Fermat's little theorem states that if $p$ is a prime number, then for any integer $a$ such that $p \not \mid a$ we have that $a^{p − 1} \equiv 1 \operatorname{mod} p$.

Suppose $p =17$, then we know for any integer, $\alpha$ such that $\alpha <17$, we have $\alpha^{16} \equiv 1 \operatorname{mod} 17$.

However, let's say I am trying to find the the $16$-th primitive roots $\operatorname{mod} 17$. That is all such $\alpha$ such that $16$ is the smallest integer to have this effect. How would I go about this?

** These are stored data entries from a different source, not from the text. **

Computed values

[HSE06@PBE] Mg2O3Zn (P-3m1, #164), (10-10)-oriented surface, 5.1 Å film: calculated band gap = 3.71 eV
[GGA-PBEsol] F2N2SiZr, (010) film, about 7 Å thick (on the ordered crystal's own axes): calculated band gap = 2.70 eV
[HSE06@PBE] argutite (GeO2), (001)-oriented surface, 4.3 Å film: calculated band gap = 2.24 eV; vs observed: bulk GeO2 (rutile, P42/mnm): optical gap = 5.35 eV (direct-allowed transition)
[GGA-PBE] NTa, (10-10) film, about 8 Å thick, with Mo for the outermost Ta: calculated band gap = 0.00 eV
[HSE06@PBE] InGaO3 (R-3), (0001) surface, 9.4 Å film: calculated band gap = 3.44 eV; vs observed: bulk InGaO3 (β-Ga2O3 type, C2/m): band gap = 3.3 eV (approximate)
[GGA-PBEsol] In2NP (P3m1, #156), (11-20)-oriented surface, 3.8 Å film: calculated band gap = 1.59 eV
[GGA-PBEsol] zinc-blende CHf (F-43m, #216), (110)-oriented surface, 7.1 Å film: calculated band gap = 0.33 eV
[GGA-PBEsol] Ge2Th3 (P4/mbm, #127): calculated band gap = 0.00 eV
[PW91] Al2Si (P-3m1, #164), (10-10)-oriented surface, 12.3 Å film: calculated band gap = 0.00 eV
[r²SCAN] Ba4Pb3S8Sn (P1, #1): calculated band gap = 1.70 eV
[RPBE] GaBP2 (P3m1), (11-20) surface, 7.0 Å film: calculated band gap = 0.95 eV
[GW (G0W0 from PBEsol)] AsCl5Mg4 (P-62m, #189): calculated band gap = 4.37 eV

• You can brute-force it. More or less brute. If you know quadratic reciprocity, it is not hard to see that $\bigl(\frac{3}{17}\bigr) = -1$, so $3$ is a primitive root modulo $17$ (since $17 - 1 = 16$ is a power of $2$). Once you have found one primitive $r$ root modulo $p$, the others are $r^k$ where $\gcd(k,p-1) = 1$. – Daniel Fischer Jul 3 '15 at 19:32
• Just as a matter of experience, I’ve found it rare that the brute-force method usually finds a generator in $\{2,3,5\}$. – Lubin Jul 4 '15 at 0:55

It is known that $n$ admits a primitive root if and only if the group $(\mathbb Z/n\mathbb Z)^*$ is cyclic which is the case for all prime so for $17$. One can apply here the following known result:

Let $p_1, p_2,…p_r$ be the distinct prime divisors of $\phi(n)$ where $\phi$ is the Euler's totient function and $x$ coprime with $n$; then

$x$ is a primitive root modulo $n$ $\iff$ $x^{(\frac {\phi(n)}{p_i})} \not\equiv 1$ for all i=1,2,...,r

When $n=17$ one has $\phi(17)=16=2^4$ therefore $x$ is a primitive root modulo 17 if $x^8\not\equiv 1 mod(17)$.

Calculation gives as possible values $x=3,5,6,7,10,11,12,14$

(for $x=1,2,4,8,9,13,15,16$ we have $x^8\equiv 1 mod(17)$)

ADDITIONAL NOTE.- It is in general difficult enough calculation of a p.r. modulo $n$ (when it exists!). We quote here three open problems about this topic the third one being a surprising result which precedes an unknown question:

1) It is not known of any integer that is a p. r. for infinitely many primes.

2) At least one of $2,3,5$ is a p.r. for infinitely many primes. But it is not known which of these.

3)(Gupta-Murty and Heath-Brown) All prime with at most two exceptions is a p. r. for infinitely many primes. But it is not known these exceptions.